Colleges and universities should not yearn for consensus. They must be places of vigorous debate, dissent and diversity of thought. Where people can wear armbands and sign letters and give and get honorary degrees and none of it stops the essential functions of teaching and learning, which most of all requires open minds.

Lee C. Bollinger, the First Amendment scholar who was president of Columbia University from 2002 to 2023, often talked about this in his convocation speeches welcoming first-years to campus, many of which are collected in his new book, In Search of an Open Mind.

“I would always say, you have to understand: You’re in a place now where lots of things are going to upset you,” Bollinger told me, in his first interview since the campus protests exploded at Columbia and across the country.

“You have these young people who are having their first true academic experience of being open to all kinds of things they’d never thought about before, some of which are going to be upsetting and even offensive, and they’re trying to find their way through this to become a person who has certain values, certain beliefs,” he explained. “That’s often a tension.”
Lee C. Bollinger, the First Amendment scholar, was president of Columbia University from 2002 to 2023. Photo by Stan Honda/AFP via Getty Images

I reached out to Bollinger this week, as a third round of embattled university presidents was grilled on Capitol Hill about their handling of the protests and hate speech, for a couple of reasons.

He not only led Columbia through all manner of turmoil over 21 years, but before that spent six at the helm of the University of Michigan, where he successfully defended affirmative action at the Supreme Court.
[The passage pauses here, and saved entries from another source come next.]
Computed values

## Zr₆SiSb₂ (space group P-62m), (10-10) surface, 6.5 Å film
r2SCAN+SOC results
DOS within ~0.2 eV of EF: 0.958 states/eV per atom

## Fe₃Pt₄Ni₅ (space group P-4m2), Cᵢ⁰, 48-atom cell, from the pure elements
PET-OMat-S (machine-learned potential) results
formation energy E_f: 1.2 eV

## TaW₂MoP₄ (space group P-6m2), (11-20) surface, 6.5 Å film
HISS results
electron work function: 4.6 eV

## Li2Ba2ZrS5 (space group C2/m), (010) surface, 8.0 Å film
DFT-PBEsol results
E_vac − E_VBM: 4.8 eV

## AuSn₄Sb₂ (space group C2/m)
PET-OMAD-S (machine-learned potential) results
heat of formation: 0.0 eV atom⁻¹

## CdSn₅Te₅S (space group Cm)
BEEF-vdW results
remark: doubtful: it includes the strain energy of another functional's geometry
mixing energy relative to CdSn₅Te₆ and CdSn₅S₆ in the C2/m structure: 3.837 meV atom⁻¹

## ordered Ge₀.₇₅Si₀.₂₅O₂ (space group C2), Si_Ge⁰ (site 1 of 2), 24-atom cell, from the pure elements
DFT (r2SCAN) results
formation energy E_f: -3.7 eV

## Be₂PN₃ (space group Cmc2₁), Sn_P, 1 in 6
r2SCAN+D3(BJ) results
remark: doubtful
total magnetic moment per cell: 0.333 μB
largest local spin magnetic moment μ_spin: 0.045 μB

## niobium diarsenide (NbAs₂) (space group C2/m), Al_As (8-fold site), 1 in 24
DFT (r2SCAN) results
remark: doubtful
substitution energy: 1.8 eV

## AuZn₅ (space group P-62m), (10-10) surface, 4.1 Å film
DFT (r2SCAN) results
electron work function: 4.1 eV

## Ruddlesden-Popper Sr₃Fe₂O₆, (101) surface, 3.7 Å film
hybrid DFT (HSE06) results
remark: not the ground state
largest local spin magnetic moment μ_spin: 3.890 μB

## Sc₂S (space group P6₃/mmc), (10-10) surface, 5.9 Å film
HSEsol results
DOS within ~0.2 eV of EF: 0.714 states/eV per atom

## MgZn₂O₃ (space group P-3m1), (10-10) surface, 10.4 Å film
DFT (r2SCAN) results
electron affinity: 5.0 eV

## Zr₂Ti₃NbN₆ (space group P3m1), Nb_Ti⁰ (site 3 of 3), 48-atom cell, from the pure elements
DFT-PBEsol results
formation energy E_f: 1.3 eV

## D03 trimanganese silicide, Ag_Mn (next to 4 Mn and 4 Si), 1 in 24
DFT-PBEsol results
remark: doubtful
DOS within ~0.4 eV of EF: 0.885 states/eV per atom
spin polarization near the Fermi level: 57.42 %
total magnetic moment per cell: 12.32 μB
largest local spin magnetic moment μ_spin: 2.269 μB

## ordered Cd₀.₂Zn₀.₈Se₀.₆Te₀.₄ (space group Imm2), (010) surface, 4.2 Å film
hybrid DFT (HSE06) results
E_vac − E_VBM: 5.6 eV

## Cs2NaGaF6 (space group R-3m), Sr substituting for Cs (19-fold site), 1 in 8
DFT-PBEsol results
remark: doubtful: two programs disagree under PBEsol
largest local spin magnetic moment μ_spin: 0.228 μB

## Ga4BAs4Sb (space group R3m), (11-20) surface, 7.9 Å film
DFT-PBEsol results
electron affinity: 4.2 eV

## θ-MnN (space group I4/mmm), Mg substituting for Mn, 1 in 16
DFT (r2SCAN) results
DOS within ~0.4 eV of EF: 0.284 states/eV per atom
spin polarization near the Fermi level: 4.36 %
total magnetic moment per cell: 4.434 μB
largest local spin magnetic moment μ_spin: 3.466 μB

## Pt4Ni3Ga (space group I4/mmm)
DFT (r2SCAN) results
remark: doubtful
lowest optical-branch frequency at the BZ center (negative for an imaginary mode): -127.3 cm^-1

## Ga₆N₄PAs (space group P3m1), Sn_Ga (site 5 of 6), 1 in 18
r2SCAN-L results
remark: doubtful: it includes the strain energy of another functional's geometry
substitution energy: 1.6 eV

## Fe₂Co₂Ge (space group R-3m)
r2SCAN+rVV10 results
DOS within ~0.2 eV of EF: 0.474 states/eV per atom
spin polarization near the Fermi level: -27.92 %
largest local spin magnetic moment μ_spin: 2.877 μB

## Fe6GaAl (space group P4/mmm), Ni substituting for Fe (next to 4 Al and 8 Fe), 4.17% Ni
DFT-PBEsol results
DOS within ~0.4 eV of EF: 0.729 states/eV per atom
spin polarization near the Fermi level: -21.21 %
total magnetic moment per cell: 52.42 μB
largest local spin magnetic moment μ_spin: 2.354 μB

## MnPt2Se6, As substituting for Se (next to 1 Mn and 2 Pt) in a sheet, 1 in 18
DFT (r2SCAN) results
remark: doubtful: the moment doesn't fit the electron count, so bands are partly filled on this k-mesh
total magnetic moment per cell: 8.5 μB
largest local spin magnetic moment μ_spin: 3.434 μB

The son and grandson of newspapermen who grew up developing film and melting lead for linotypes, Bollinger does not just study free speech principles, he breathes them.
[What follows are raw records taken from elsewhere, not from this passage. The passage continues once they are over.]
Calculated properties

Task: estimate the HSE result for Sr$_2$MnTaO$_6$ (C2/m, #12).
Answer: magnitude of the largest Mn magnetic moment within atomic spheres 3.32 μ_B

Q: What does HSE give for K(O$_2$)F$_2$ (C2/m, #12)?
A: The magnitude of the largest O magnetic moment within atomic spheres is 0.31 μ_B.

Task: estimate the HSE result for YCrBr$_6$ (C2, #5).
Answer: magnitude of the largest Cr magnetic moment within atomic spheres 2.93 μ_B

Q: What does HSE give for MnFe(PO$_4$)$_2$ (Pmc2$_1$, #26)?
A: The magnitude of the largest Fe magnetic moment within atomic spheres is 4.02 μ_B and the magnitude of the largest Mn magnetic moment within atomic spheres is 3.28 μ_B.

Task: estimate the HSE result for Mn$_3$In$_2$Cl$_8$ (C2/m, #12).
Answer: magnitude of the largest Mn magnetic moment within atomic spheres 4.49 μ_B

Task: estimate the HSE result for Ca$_2$LaMoO$_6$ (P2$_1$/c, #14).
Answer: magnitude of the largest Mo magnetic moment within atomic spheres 0.52 μ_B

Task: estimate the HSE result for Ag6NiBr12 (R-3).
Answer: magnitude of the largest Ni magnetic moment within atomic spheres 1.61 μ_B

Task: estimate the HSE result for BaSr$_2$CrF$_8$ (P-1, #2).
Answer: magnitude of the largest Cr magnetic moment within atomic spheres 3.11 μ_B

Q: What does HSE give for KNaCuF$_6$ (P312, #149)?
A: The magnitude of the largest Cu magnetic moment within atomic spheres is 0.53 μ_B and the magnitude of the largest F magnetic moment within atomic spheres is 0.14 μ_B.

Q: What does HSE give for Fr$_2$OsO$_3$ (P6$_3$/mmc, #194)?
A: The magnitude of the largest Os magnetic moment within atomic spheres is 0.72 μ_B and the magnitude of the largest O magnetic moment within atomic spheres is 0.18 μ_B.

Task: estimate the HSE result for MnVO$_4$ (Imma, #74).
Answer: magnitude of the largest Mn magnetic moment within atomic spheres 3.29 μ_B

Task: estimate the HSE result for GdFeO3 (Pnma).
Answer: magnitude of the largest Gd magnetic moment within atomic spheres 6.87 μ_B and magnitude of the largest Fe magnetic moment within atomic spheres 3.98 μ_B

Task: estimate the HSE result for Hg$_2$V$_3$Br$_8$ (C2/m, #12).
Answer: magnitude of the largest V magnetic moment within atomic spheres 2.23 μ_B

Q: What does HSE give for KAg$_2$BiF$_8$ (P-1, #2)?
A: The magnitude of the largest Ag magnetic moment within atomic spheres is 0.59 μ_B and the magnitude of the largest F magnetic moment within atomic spheres is 0.16 μ_B.

Task: estimate the HSE result for La$_2$ScTiS$_6$ (P2$_1$/c, #14).
Answer: magnitude of the largest Ti magnetic moment within atomic spheres 0.77 μ_B

Q: What does HSE give for Tl$_2$Ni$_2$O$_5$ (P4/mmm, #123)?
A: The magnitude of the largest Ni magnetic moment within atomic spheres is 1.35 μ_B and the magnitude of the largest O magnetic moment within atomic spheres is 0.23 μ_B.

Q: What does HSE give for Fr4FeSbCl12 (P4/mmm)?
A: The magnitude of the largest Fe magnetic moment within atomic spheres is 4.13 μ_B.

Task: estimate the HSE result for K$_2$VH$_2$F$_8$ (P2$_1$/c, #14).
Answer: magnitude of the largest V magnetic moment within atomic spheres 0.77 μ_B

Q: What does HSE give for BeCoSi$_2$O$_6$ (Ibam, #72)?
A: The magnitude of the largest Co magnetic moment within atomic spheres is 2.55 μ_B.

Q: What does HSE give for MgMnTeO$_6$ (P-31c, #163)?
A: The magnitude of the largest Mn magnetic moment within atomic spheres is 2.61 μ_B.

Measurements on MnInO3 (P63cm) find an ordered moment of 3.25 μB (hexagonal manganite, for Mn, 1.5 K, neutron powder diffraction).
Task: estimate the HSE result for h-MnInO$_3$ (P6$_3$cm, #185).
Answer: magnitude of the largest Mn magnetic moment within atomic spheres 3.27 μ_B

Task: estimate the HSE result for Cu$_2$Al$_6$O$_5$(BO$_3$)$_4$ (Cm, #8).
Answer: magnitude of the largest Cu magnetic moment within atomic spheres 0.76 μ_B and magnitude of the largest O magnetic moment within atomic spheres 0.13 μ_B

Task: estimate the HSE result for K2NaNbOF5 (I4mm).
Answer: magnitude of the largest Nb magnetic moment within atomic spheres 0.39 μ_B

Task: estimate the HSE result for BaCrP$_2$O$_7$ (P-1, #2).
Answer: magnitude of the largest Cr magnetic moment within atomic spheres 3.14 μ_B

Task: estimate the HSE result for C2H12CuN8O8 (C2/c).
Answer: magnitude of the largest Cu magnetic moment within atomic spheres 0.71 μ_B

Q: What does HSE give for KNaWBr$_6$ (P-31c, #163)?
A: The magnitude of the largest W magnetic moment within atomic spheres is 1.36 μ_B.

Q: What does HSE give for CsNiH$_3$ (P6$_3$/mmc, #194)?
A: The magnitude of the largest Ni magnetic moment within atomic spheres is 1.11 μ_B.

Q: What does HSE give for ZnFeSiO4·H2O (Cc)?
A: The magnitude of the largest Fe magnetic moment within atomic spheres is 3.45 μ_B.

Task: estimate the HSE result for Ba$_4$MnSb$_3$O$_{12}$ (Im-3m, #229).
Answer: magnitude of the largest Mn magnetic moment within atomic spheres 4.22 μ_B

Q: What does HSE give for CuPtCl$_5$ (C2/c, #15)?
A: The magnitude of the largest Cu magnetic moment within atomic spheres is 0.25 μ_B.

Q: What does HSE give for Yb2Cu(BO3)2 (C2/m)?
A: The magnitude of the largest Yb magnetic moment within atomic spheres is 0.50 μ_B.

Q: What does HSE give for Ba2LaWO6 (C2/m)?
A: The magnitude of the largest W magnetic moment within atomic spheres is 0.40 μ_B.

“Whenever you have people who strongly disagree, where people are saying outrageous things and very hurtful things and dangerous things, you really need to have a campaign to try to come to terms with that without using censorship,” he told me.

“It’s hard when people are angry and so passionate — and maybe wrong and misguided as well — to try to bring this to a better place,” Bollinger added. “But that is the true challenge of the First Amendment, or a democracy, or certainly a university.”

We met in Ann Arbor in 2001, when I was covering higher education for The New York Times and he was battling back challenges to Michigan’s push to diversify its student body. I described him then as an unpretentious Renaissance man who “easily mixes intellectual pronouncements with deadpan humor,” a runner of marathons, fan of Paul Simon, owner of a Labrador, driver of a Jeep.

Now 78, Bollinger is finishing up a sabbatical year at his summer home in Maine, and will be back at Columbia Law School teaching about the First Amendment this fall. He has not spoken out about the campus protests because he made a vow to himself long before Oct. 7 not to say anything that could be construed as critical of his successor for at least this first sabbatical year.

So I agreed not to ask about Columbia’s new president Minouche Shafik, who is under fire from all sides for her handling of the protests, in order to get his broader insights — especially about the role of the university president, over time and at this critical time.

For it seems to me that never have so many smart people bungled things as badly as university presidents have on Israel-Palestine this year. Watching their mealy-mouthed statements in the fall and overly aggressive crackdowns this spring, I’ve been disappointed by the lack of thought leadership and what seems like a tragic narrowing of the space for the truly difficult conversations that should be a hallmark of higher education.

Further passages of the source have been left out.